Inposition2The drive out of the Highlands was pretty good, with nice scenery in between rain squalls. I made my way through Edinburgh then continuted south through miles of farmland and moors, strikingly similar to what my Mom and I had recently walked through. By early afternoon I entered Newcastle and found it to be one of the most confusing cities I have ever driven in. Its mix of one-way streets (none of which are straight), "Bus Only" lanes and crazy roundabouts was a bit maddening, but I didn't let it get to me and finally -- after about an hour circling the same vicinity -- found my way to the local Holiday Inn Express. I was pretty tired from the drive and confusion, but decided to at least stretch my legs by taking a little walk. Pretty quickly I discover the main reason for Newcastle's street chaos: It is a very, very old city so it was never "planned" or "laid out". Accordingly, the streets still run approximately as they have for almost a thousand years. Add to that a number of ancient relics that have to be maneuvered around -- like the old city wall you see in the photo -- and you have the recipe for the chaos you've got. To my surprise, I also found a fairly substantial "Chinatown" which -- besides feeling out of place -- looks like a place I might get some "different" food for a change. After my walk, I headed back to my room and watched a movie before hitting the rack.

Inposition3This morning I checked the ferry company's website again -- just wanting to make sure my option for Friday was still open -- but received the message that information was not available, either because of a system problem or because no passage was available. Oh, great. I have learned from experience that on-line booking is usually just fine if you are in a "normal" situation: Sufficient advanced planning, a clear decision that you are ready to buy (versus just "reserve") and a straightforward travel objective. I have none of these, so I decided the best thing was to go to the ferry terminal and see about addressing the situation in person. So, I got on the Metro and rode out of town to the station nearest the ferry and walked about a mile to the docks. Upon entering the terminal I broke into my usual chuckle when I saw that not a single ticket desk was open for business. With a foreboding sense that I had made the trek for nothing, I went outside and looked around, happily finding a "corporate office" for the ferry company. Inside, I was directed to the third floor where I met Janice, a delightful reservation agent who mostly works on the phone. I told her my situation in some detail -- enough for her to get a sense of my "unknowns" -- and asked her advice.
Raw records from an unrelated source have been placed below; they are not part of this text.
compound  symmetry  system  functional  result
Ga2SeS  -  sheet  PBEsol  lowest optical phonon at the zone centre (negative if imaginary) 60.72 cm⁻¹
ZnSnO2  P4mm  -  LDA  lowest optical phonon at the zone centre (negative if imaginary) 150.6 cm⁻¹
ScPb2NbO6  Amm2  -  SevenNet-l3i5 (machine-learned potential)  lowest optical phonon at the zone centre (negative if imaginary) 41.07 cm⁻¹
Pt3Zn3In2  Pmm2  -  PET-OMAD-S (machine-learned potential)  lowest optical phonon at the zone centre (negative if imaginary) -27.26 cm⁻¹
LiCaN  Pnma  biaxially strained by -1% in the (001) plane  PBEsol  lowest optical phonon at the zone centre (negative if imaginary) 125.0 cm⁻¹; mean electronic relative permittivity 5.908; long-wavelength refractive index (mean over directions) 2.431
Ge2HfSnO6  P4/mmm  -  PBEsol  lowest optical phonon at the zone centre (negative if imaginary) -235.1 cm⁻¹
rutile SnO2  P42/mnm  +1.5% biaxial strain in the (001) plane  PBE  lowest optical phonon at the zone centre (negative if imaginary) 120.9 cm⁻¹
FeIr3Ni2Si3  P3m1  -  MACE-MPA-0 (machine-learned potential)  lowest optical phonon at the zone centre (negative if imaginary) 37.44 cm⁻¹
WMo3Se8  P-6m2  -0.5% [1-100] uniaxial strain  PBE+D3(BJ)  lowest optical phonon at the zone centre (negative if imaginary) 19.58 cm⁻¹; mean electronic relative permittivity 14.00
FeSi-type RuSi  P213  -  PBE  lowest optical phonon at the zone centre (negative if imaginary) 157.9 cm⁻¹
SnSi4Ge5  I-4m2  -2.4% biaxial strain in the (001) plane  PET-OMat-S (machine-learned potential)  lowest optical phonon at the zone centre (negative if imaginary) 51.58 cm⁻¹
Hg2SeTe  R3m  at 3 GPa  MACE-MPA-0 (machine-learned potential)  lowest optical phonon at the zone centre (negative if imaginary) 17.62 cm⁻¹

Calculated properties

TiNbAl₆ (space group Cmme), pressure: 8 GPa / r2SCAN / a-axis lattice constant: 5.310 Å / b-axis lattice constant: 8.406 Å / length of lattice vector c: 10.62 Å / theoretical density: 4.241 g/cm3 / mean nearest-neighbour (NN) spacing: 2.643 Å / shortest Al–neighbor distance in the first coordination shell: 2.628 Å
CsZn4As3 (space group P4/mmm) / MS1 / mean density of states in a window of roughly ±0.2 eV centred on EF: 0.058 states/eV per atom
MgLi₂SiS₄ (space group Ama2) / WC (remark: doubtful: it includes the strain energy of another functional's geometry) / enthalpy of formation: -0.99 eV per atom
Y₃GaO₆ (space group Cmc2₁), (001)-plane biaxial strain: -1% / HSE06 / calculated lowest direct band-gap energy E_dir: 5.735 eV / E_strain: 2.583 meV/atom / mean in-plane stress (negative in compression): -2.967 GPa [experiment: unstrained Y3GaO6 (Cmc21): band gap = 5.49 eV (powder, UV-visible absorption)]
Ga₃Al₄P₆As (space group R3m), (0001)-plane biaxial strain: +2.4% / GW (G₀W₀@r2SCAN) / calculated band gap: 2.01 eV
ZnB₂GeN₄ (space group I-42m) / PET-OMat-S (machine-learned potential) / elastic constant C44: 188.6 GPa / Hill-averaged Poisson ratio: 0.232 / longitudinal sound speed in the polycrystalline material: 9.320 km s⁻¹ / transverse wave speed cT in a polycrystalline solid: 5.505 km s⁻¹ / elastic Debye temperature θD: 889.8 K
SnBrI (space group Pnma) / HSE06 (remark: doubtful) / electron effective mass m*: 0.44 m_0
Nb₅Mo (space group P4/mmm), +1.8% shear, axes [001] and [110] / r2SCAN / mean nearest-neighbour (NN) spacing: 2.788 Å / shortest Mo–neighbor distance in the first coordination shell: 2.758 Å / longest Mo–neighbour distance in the first coordination sphere: 2.828 Å
BiTaSe₄ (space group C2/m) / HSE06+D3(BJ) (remark: doubtful: it includes the strain energy of another functional's geometry) / enthalpy of formation: -0.55 eV per atom
Nb₄Se₃S₅ (space group P3m1) / rVV10 / bulk modulus B0: 44 GPa
BaRu₂BiP (space group I4mm) / HSE06 / enthalpy of formation: -0.67 eV per atom
Mn₆PtAl (space group Pm-3) / PBEsol / enthalpy of formation: -0.05 eV per atom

Ti₁₂InSn₃ (space group Pmmm), neutral Ti vacancy defect (site 1 of 5), periodic cell with 32 atoms / r2SCAN / mean outward shift of the defect site's first shell of neighbours: 0.009 Å / largest shift of a host atom: 0.209 Å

Simulation summary

[ωB97X-D3(BJ)] gaseous SiF(OEt), name: ethoxofluorosilicon: Hirshfeld charge q(Si) = 0.34 e, Hirshfeld charge q(F) = -0.22 e, Hirshfeld fragment charge of the ethoxido ligand = -0.13 e
[ωB97X-D3(BJ)] gaseous SiCl3(NEt2)⁺, doublet, cation of: trichloro(diethylamino)silane: Hirshfeld charge q(Si) = 0.42 e, Hirshfeld charge per Cl atom = -0.01 e, Hirshfeld partial charge on the diethylamino group = 0.59 e, unpaired spin population on silicon from Hirshfeld analysis = 0.03, unpaired spin population on each chlorine from Hirshfeld analysis = 0.03, Hirshfeld spin population on the NEt2 ligand = 0.93
[ωB97X-D3(BJ)] gaseous SiMe(NEt2), name: (diethylamido)(methyl)silicon: Hirshfeld charge q(Si) = 0.15 e, charge on the methyl ligand from Hirshfeld population analysis = -0.12 e, Hirshfeld partial charge on the diethylamino group = -0.04 e
[ωB97X-D3(BJ)] gaseous SiEtCl2⁺, singlet, cation of: dichloro(ethyl)silicon: Hirshfeld charge q(Si) = 0.64 e, total Hirshfeld charge of the C₂H₅ ligand = 0.18 e, Hirshfeld charge per Cl atom = 0.09 e
[ωB97X-D3(BJ)] gaseous SiCl2(NEt2)⁻, singlet, anion of: dichloro(diethylamido)silicon: Hirshfeld charge q(Si) = -0.01 e, minimum Hirshfeld charge on a single Cl atom = -0.35 e, max. Hirshfeld charge on one Cl atom = -0.31 e, Hirshfeld partial charge on the diethylamino group = -0.34 e
[ωB97X-D3(BJ)] gaseous Si(OMe)2(OtBu), name: (tert-butoxo)dimethoxosilicon: Hirshfeld charge q(Si) = 0.39 e, Hirshfeld charge summed over the atoms of a single methoxo ligand = -0.14 e, Hirshfeld charge q(OtBu) = -0.11 e, unpaired spin population on silicon from Hirshfeld analysis = 0.69, net Hirshfeld spin per methoxy fragment = 0.1, Hirshfeld spin population on the tert-butoxide ligand = 0.11
[ωB97X-D3(BJ)] gaseous Si(nPr)(OMe)2⁻, singlet, anion of: dimethoxo(propyl)silicon: Hirshfeld charge q(Si) = -0.03 e, Hirshfeld charge on the propyl ligand = -0.30 e, Hirshfeld charge summed over the atoms of a single methoxo ligand = -0.33 e
[ωB97X-D3(BJ)] gaseous SiF2I, name: difluoroiodosilyl radical: Hirshfeld charge q(Si) = 0.40 e, Hirshfeld charge per F atom = -0.19 e, Hirshfeld charge q(I) = -0.03 e, unpaired spin population on silicon from Hirshfeld analysis = 0.67, unpaired spin population on each fluorine from Hirshfeld analysis = 0.06, unpaired spin population on iodine from Hirshfeld analysis = 0.21
[ωB97X-D3(BJ)] gaseous SiCl2(NH3)⁻, doublet, in loosely held pieces, anion of: amminedichlorosilicon: Hirshfeld charge q(Si) = -0.25 e, Hirshfeld charge per Cl atom = -0.33 e, unpaired spin population on silicon from Hirshfeld analysis = 0.81, unpaired spin population on each chlorine from Hirshfeld analysis = 0.08
[ωB97X-D3(BJ)] gaseous SiF3(Me-amd), name: (N,N'-dimethylacetamidinato)trifluorosilane: Hirshfeld charge q(Si) = 0.52 e, minimum Hirshfeld charge on a single F atom = -0.24 e, max. Hirshfeld charge on one F atom = -0.22 e, Hirshfeld charge on the N,N'-dimethylacetamidinato ligand = 0.15 e
[ωB97X-D3(BJ)] gaseous SiMe4⁺, doublet, cation of: tetramethylsilane: Hirshfeld charge q(Si) = 0.53 e, min. Hirshfeld charge per Me ligand = 0.05 e, most positive methyl ligand charge (Hirshfeld) = 0.33 e, unpaired spin population on silicon from Hirshfeld analysis = 0.17, minimum Hirshfeld spin population on a single methyl ligand = 0.04, maximum Hirshfeld spin on an individual methyl ligand = 0.69
[ωB97X-D3(BJ)] gaseous SiMe3(NCO)⁺, doublet, cation of: (isocyanato)trimethylsilane: Hirshfeld charge q(Si) = 0.57 e, min. Hirshfeld charge per Me ligand = 0.07 e, most positive methyl ligand charge (Hirshfeld) = 0.32 e, Hirshfeld charge on the isocyanato ligand = -0.03 e, unpaired spin population on silicon from Hirshfeld analysis = 0.14, minimum Hirshfeld spin population on a single methyl ligand = 0.05
[ωB97X-D3(BJ)] gaseous Si(allyl)Me3⁺, doublet, cation of: (allyl)trimethylsilane: Hirshfeld charge q(Si) = 0.47 e, sum of Hirshfeld atomic charges over the allyl ligand = 0.52 e, net Hirshfeld charge of each methyl (CH3) ligand = 0.00 e, unpaired spin population on silicon from Hirshfeld analysis = 0.10, Hirshfeld spin population on the allyl ligand = 0.84, Hirshfeld fragment spin population per methyl ligand = 0.01
[ωB97X-D3(BJ)] gaseous Si(NCO)2, name: bis(isocyanato)silicon: Hirshfeld charge q(Si) = 0.38 e, Hirshfeld charge on each isocyanato ligand = -0.19 e
[ωB97X-D3(BJ)] gaseous SiF2(NHtBu)⁻, singlet, anion of: (tert-butylamido)difluorosilicon: Hirshfeld charge q(Si) = -0.06 e, Hirshfeld charge per F atom = -0.29 e, Hirshfeld charge on the tert-butylamido ligand = -0.35 e
[ωB97X-D3(BJ)] gaseous SiMe2(nBu)⁻, singlet, anion of: butyldimethylsilicon: Hirshfeld charge q(Si) = -0.15 e, net Hirshfeld charge of each methyl (CH3) ligand = -0.26 e, Hirshfeld charge on the butyl ligand = -0.32 e
[ωB97X-D3(BJ)] gaseous SiF2(OiPr)⁺, singlet, cation of: difluoro(isopropoxo)silicon: Hirshfeld charge q(Si) = 0.97 e, Hirshfeld charge per F atom = -0.09 e, Hirshfeld charge of the isopropoxy group = 0.20 e
[ωB97X-D3(BJ)] gaseous SiCl2(SH)⁻, singlet, anion of: dichloro(sulfanyl)silicon: Hirshfeld charge q(Si) = -0.08 e, Hirshfeld charge per Cl atom = -0.32 e, Hirshfeld charge q(SH) = -0.28 e
[ωB97X-D3(BJ)] gaseous SiFI⁻, doublet, anion of: fluoroiodosilylene: Hirshfeld charge q(Si) = -0.27 e, Hirshfeld charge q(F) = -0.29 e, Hirshfeld charge q(I) = -0.44 e, unpaired spin population on silicon from Hirshfeld analysis = 0.85, unpaired spin population on fluorine from Hirshfeld analysis = 0.06, unpaired spin population on iodine from Hirshfeld analysis = 0.09
[ωB97X-D3(BJ)] gaseous SiMe2(NEtMe)⁻, singlet, anion of: (ethylmethylamido)dimethylsilicon: Hirshfeld charge q(Si) = -0.10 e, net Hirshfeld charge of each methyl (CH3) ligand = -0.27 e, Hirshfeld group charge of the methylethylamido (NMeEt) ligand = -0.37 e
[ωB97X-D3(BJ)] gaseous Si(OH)2, name: dihydroxosilicon: Hirshfeld charge q(Si) = 0.29 e, algebraically smallest sum of Hirshfeld atomic charges over one hydroxo ligand = -0.15 e, most positive Hirshfeld (stockholder) charge on a coordinated OH group = -0.14 e
[ωB97X-D3(BJ)] gaseous SiH2Br⁺, singlet, cation of: bromosilyl radical: Hirshfeld charge q(Si) = 0.73 e, Hirshfeld charge per H atom = 0.03 e, Hirshfeld charge q(Br) = 0.21 e
[ωB97X-D3(BJ)] gaseous SiCl2(NCO)⁻, singlet, anion of: dichloro(isocyanato)silicon: Hirshfeld charge q(Si) = 0.03 e, Hirshfeld charge per Cl atom = -0.31 e, Hirshfeld charge on the isocyanato ligand = -0.41 e
[ωB97X-D3(BJ)] gaseous SiCl3(SH)⁻, doublet, anion of: trichloro(sulfanyl)silane: Hirshfeld charge q(Si) = 0.12 e, minimum Hirshfeld charge on a single Cl atom = -0.35 e, max. Hirshfeld charge on one Cl atom = -0.24 e, Hirshfeld charge q(SH) = -0.20 e, unpaired spin population on silicon from Hirshfeld analysis = 0.54, lowest Hirshfeld spin population among the chlorine atoms = 0.05
[ωB97X-D3(BJ)] gaseous SiH(OH)2⁺, singlet, cation of: hydridodihydroxosilicon: Hirshfeld charge q(Si) = 0.89 e, Hirshfeld charge on the terminal H atom bonded to the central Si = 0.05 e, partial charge per OH ligand by Hirshfeld partitioning = 0.03 e
[ωB97X-D3(BJ)] gaseous SiCl2(NCMe)⁺, doublet, cation of: (acetonitrile)dichlorosilicon: Hirshfeld charge q(Si) = 0.47 e, Hirshfeld charge per Cl atom = 0.01 e, Hirshfeld charge on the acetonitrile ligand = 0.52 e, unpaired spin population on silicon from Hirshfeld analysis = 0.68, unpaired spin population on each chlorine from Hirshfeld analysis = 0.12, Hirshfeld spin population on the acetonitrile ligand = 0.08
[ωB97X-D3(BJ)] gaseous SiF2(OMe), name: difluoro(methoxo)silicon: Hirshfeld charge q(Si) = 0.50 e, Hirshfeld charge per F atom = -0.19 e, methoxy group Hirshfeld charge q(OMe) = -0.11 e, unpaired spin population on silicon from Hirshfeld analysis = 0.75, unpaired spin population on each fluorine from Hirshfeld analysis = 0.07, Hirshfeld spin density on the methoxy group = 0.11
[ωB97X-D3(BJ)] gaseous SiF(NMe2)2⁺, singlet, cation of: bis(dimethylamido)fluorosilicon: Hirshfeld charge q(Si) = 0.73 e, Hirshfeld charge q(F) = -0.12 e, Hirshfeld group charge per coordinated dimethylamide = 0.20 e
[ωB97X-D3(BJ)] gaseous SiF2(NHtBu)⁺, singlet, cation of: (tert-butylamido)difluorosilicon: Hirshfeld charge q(Si) = 0.89 e, Hirshfeld charge per F atom = -0.10 e, Hirshfeld charge on the tert-butylamido ligand = 0.30 e
[ωB97X-D3(BJ)] gaseous Si(nPr)Cl3⁺, doublet, cation of: trichloro(propyl)silane: Hirshfeld charge q(Si) = 0.43 e, Hirshfeld charge on the propyl ligand = 0.46 e, Hirshfeld charge per Cl atom = 0.04 e, unpaired spin population on silicon from Hirshfeld analysis = 0.16, Hirshfeld spin population on the propyl ligand = 0.65, unpaired spin population on each chlorine from Hirshfeld analysis = 0.07
[ωB97X-D3(BJ)] gaseous SiF3(OiPr)⁻, doublet, anion of: trifluoro(isopropoxy)silane (remark: the ion is at best metastable): Hirshfeld charge q(Si) = 0.21 e, minimum Hirshfeld charge on a single F atom = -0.31 e, max. Hirshfeld charge on one F atom = -0.28 e, Hirshfeld charge of the isopropoxy group = -0.33 e, unpaired spin population on silicon from Hirshfeld analysis = 0.70, lowest Hirshfeld spin population among the fluorine atoms = 0.03
[ωB97X-D3(BJ)] gaseous SiHCl2I, name: dichloroiodosilane: Hirshfeld charge q(Si) = 0.30 e, Hirshfeld charge q(H) = -0.05 e, Hirshfeld charge per Cl atom = -0.10 e, Hirshfeld charge q(I) = -0.04 e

She said, "Relax, it's not a problem. I'll hold passage for you on the Friday sailing just in case it fills up, and you can let me know on Thursday whether you want to use it or not. If you still don't know on Thursday, you can always take the Sunday ferry because it never totally books up." So, there we have it! Janice solved my problem -- I think -- and I am pretty much set with a new, revised, tentative, possible plan... and a backup! The moral of the story is: "There's nothing like going there in person when things aren't simple."

I left the ferry dock with a sense of relief and realized I was pretty hungry, so I stopped at a decent pub for lunch and had a delicious chicken salad. As of this moment I am truly in position for the unknown, looking forward to having a couple of days to explore this crazy city and wait for the final, final verdict on my Polar Star cruise. Stay tuned for more scheduling melodrama from The Voyage of Macgellan!


Wes said...

Let what will happen, happen. After all, the truly "unknown" is perhaps the most intriguing risk to consider, the most interesting to act upon, and arguably the most memorable after the fact ... almost no matter what the ourcome.
Besides, I might wager, there are hordes of watchers with ankle bracelets on, second guessing outcomes.
... and the drama unfolds without a plan.

Macgellan said...

Thanks, Wes. "Hordes of watchers with ankle bracelets on"... Good one!